The I-16 was of conventional monoplane layout with a Walter Sagitta supercharged air-cooled V12 engine of Czechoslovak origin, a two-bladed propeller and a low set wing with rounded wingtips. The prototype had fixed undercarriage with aerodynamic fairings, but production models were to have retractable landing gear. The cockpit seat and controls were designed as one unit - they could be assembled totally separately from the rest of the aircraft and then installed as a unit with only six bolts.
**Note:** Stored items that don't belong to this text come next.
{"compound": "InGaZnO4 with an amorphous structure", "system": "Zn atom (bonded to 4 O; 3.07 Å from the defect) at an O vacancy holding one H (charge -1; as H on metal; the missing O was bonded to 2 In, 1 Ga and 1 Zn; nearest metals Zn at 1.6 Å, Ga at 2.2 Å, In at 2.4 Å, Ga at 3.1 Å and In at 3.3 Å)", "method": "r2SCAN", "remark": "such values missed their lab check; a learned potential made the glass; metals trap two of the electrons, and in HSE06 such forms are almost never as stable as charge +1; the sign means little, as η is near 1", "⁶⁷Zn C_Q [MHz]": -20.0, "asymmetry ηQ of the quadrupole coupling tensor": 0.93}
{"compound": "amorphous In-Ga-Zn oxide (In:Ga:Zn = 2:1:1)", "system": "Zn atom (bonded to 3 O; 3.99 Å from the defect) at interstitial H (charge +1; as a hydroxyl; nearest metals Zn at 2.4 Å, Ga at 2.5 Å, In at 2.7 Å, Zn at 2.8 Å and Ga at 3.1 Å)", "method": "LAK on r2SCAN geometries", "remark": "such values missed their lab check; a learned potential made the glass", "⁶⁷Zn C_Q [MHz]": 53.7}
{"compound": "amorphous In-Zn oxide (In:Zn = 1:5)", "system": "Zn atom (with a share of the trapped electrons; neighbours O at 1.95 and 2.00 Å; nearest metal Zn at 2.42 Å; 1.94 Å from the defect) at an O vacancy holding one H (charge -1; as H on metal; the missing O was bonded to 4 Zn; nearest metals Zn at 1.8 Å, Zn at 1.9 Å, Zn at 2.2 Å, Zn at 2.8 Å and Zn at 3.4 Å)", "method": "HSE06 on r2SCAN geometries", "remark": "such values missed their lab check; a learned potential made the glass; it may ionize in a larger cell; metals trap two of the electrons, and in HSE06 such forms are almost never as stable as charge +1", "⁶⁷Zn C_Q [MHz]": 40.4, "asymmetry ηQ of the quadrupole coupling tensor": 0.40}
{"compound": "amorphous InGaZnO_x (In/Ga/Zn molar ratio 1/1/2)", "system": "Zn atom (bonded to 4 O; 3.31 Å from the defect) at an O vacancy holding one H (charge -1; as H on metal; the missing O was bonded to 1 In, 1 Ga and 2 Zn; nearest metals In at 1.7 Å, In at 2.1 Å, Zn at 2.2 Å, Ga at 2.7 Å and Zn at 3.2 Å)", "method": "HSE06 on r2SCAN geometries", "remark": "such values missed their lab check; a learned potential made the glass; metals trap two of the electrons, and in HSE06 such forms are almost never as stable as charge +1; includes a lasting rearrangement of the glass", "⁶⁷Zn C_Q [MHz]": 18.2}
{"compound": "a-Ga-Zn-O (cation ratio Ga:Zn = 1:5)", "system": "Zn atom (neighbours O at 1.89, 1.93 and 1.99 Å; H at 1.81 Å; nearest metal Zn at 3.01 Å; 1.76 Å from the defect) at an O vacancy holding one H (charge -1; as H on metal; the missing O was bonded to 4 Zn; nearest metals Zn at 1.8 Å, Zn at 1.8 Å, Zn at 2.2 Å, Zn at 2.7 Å and Zn at 3.3 Å)", "method": "HSE06 on r2SCAN geometries", "remark": "such values missed their lab check; a learned potential made the glass; metals trap two of the electrons, and in HSE06 such forms are almost never as stable as charge +1; the sign means little, as η is near 1", "⁶⁷Zn C_Q [MHz]": -19.2, "asymmetry ηQ of the quadrupole coupling tensor": 0.93}
{"compound": "a-In-Zn-O (cation ratio In:Zn = 1:3)", "system": "Zn atom (neighbours O at 1.97, 1.97, 2.00 and 2.04 Å; nearest metal Zn at 2.87 Å; 3.69 Å from the defect) at an O vacancy (charge +2; the missing O was bonded to 3 In and 1 Zn; nearest metals In at 2.0 Å, In at 2.2 Å, In at 2.6 Å, Zn at 2.8 Å and Zn at 2.9 Å)", "method": "r2SCAN", "remark": "such values missed their lab check; a learned potential made the glass; includes a lasting rearrangement of the glass", "⁶⁷Zn C_Q [MHz]": 22.2, "asymmetry ηQ of the quadrupole coupling tensor": 0.82}
{"compound": "amorphous In-Zn oxide (In:Zn = 1:1)", "system": "Zn atom (bonded to 4 O; 3.02 Å from the defect) at an O vacancy (charge 0; the missing O was bonded to 1 In and 3 Zn; nearest metals Zn at 1.4 Å, Zn at 1.8 Å, Zn at 1.9 Å, In at 2.3 Å and Zn at 3.0 Å)", "method": "HSE06 on r2SCAN geometries", "remark": "such values missed their lab check; a learned potential made the glass", "⁶⁷Zn C_Q [MHz]": 23.1}
{"compound": "amorphous InGaZnO_x (In/Ga/Zn molar ratio 1/3/2)", "system": "Zn atom (bonded to 4 O; 3.82 Å from the defect) at interstitial H (charge -1; as a hydroxyl; nearest metals Ga at 2.4 Å, Ga at 2.5 Å, Zn at 2.6 Å, Zn at 2.7 Å and In at 2.8 Å)", "method": "r2SCAN", "remark": "such values missed their lab check; a learned potential made the glass; metals trap two of the electrons, and in HSE06 such forms are almost never as stable as charge +1", "⁶⁷Zn C_Q [MHz]": 26.8, "asymmetry ηQ of the quadrupole coupling tensor": 0.14}
{"compound": "amorphous InGaZnO_x (In/Ga/Zn molar ratio 1/1/4)", "system": "Zn atom (bonded to 4 O; 3.43 Å from the defect) at an O vacancy holding one H (charge +1; as H on metal; the missing O was bonded to 1 Ga and 2 Zn; nearest metals Ga at 1.7 Å, Zn at 1.9 Å, Zn at 2.9 Å, Ga at 3.4 Å and Zn at 3.4 Å)", "method": "r2SCAN", "remark": "such values missed their lab check; a learned potential made the glass; the sign means little, as η is near 1", "⁶⁷Zn C_Q [MHz]": 23.0, "asymmetry ηQ of the quadrupole coupling tensor": 0.93}
{"compound": "amorphous InGaZnO_x (In/Ga/Zn molar ratio 3/1/2)", "system": "Zn atom (bonded to 4 O; 1.97 Å from the defect) at an O vacancy (charge +2; the missing O was bonded to 1 In, 1 Ga and 2 Zn; nearest metals Zn at 2.0 Å, Zn at 2.3 Å, In at 2.6 Å, Ga at 2.6 Å and In at 3.3 Å)", "method": "LAK on r2SCAN geometries", "remark": "such values missed their lab check; a learned potential made the glass", "⁶⁷Zn C_Q [MHz]": 15.2}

While the prototype was unarmed, there were provisions for two machine guns in the fuselage, along with the ability to carry one additional gun under each wing.

 

VEF-I16-02.jpg 24-3

 

In the spring of 1940 Latvian Air Force pilots made the first test flights of the VEF I-16 prototype.

 

After the occupation of Latvia in June 1940, the Soviet authorities ordered that all VEF aircraft be removed from Spilve Airport and, a few weeks later, all parts fabrication and assembly work was ordered suspended pending further instructions from Moscow.

 

VEF-I16-03.jpg 24-3

 

In March 1941, the I-16's designer Kārlis Irbītis received orders to prepare one example each of the VEF I-12, VEF I-15a and I-15b, I-16, VEF I-17 (two variants) and VEF I-18 to be shipped to Moscow for evaluation. The I-16 still had engine problems and needed further testing, so was left behind and stayed in Riga. Following the German invasion of the Soviet Union, the I-16 managed to make several test flights from an aerodrome in Kalnciems but soon the single example was captured by German forces and tested by the Luftwaffe. The VEF I-16 was used as training aircraft at an aviation school in Torun until 1942.

 

Gallery

 

Engine: 1 × Walter Sagitta I-SR, 403 kW (540 hp)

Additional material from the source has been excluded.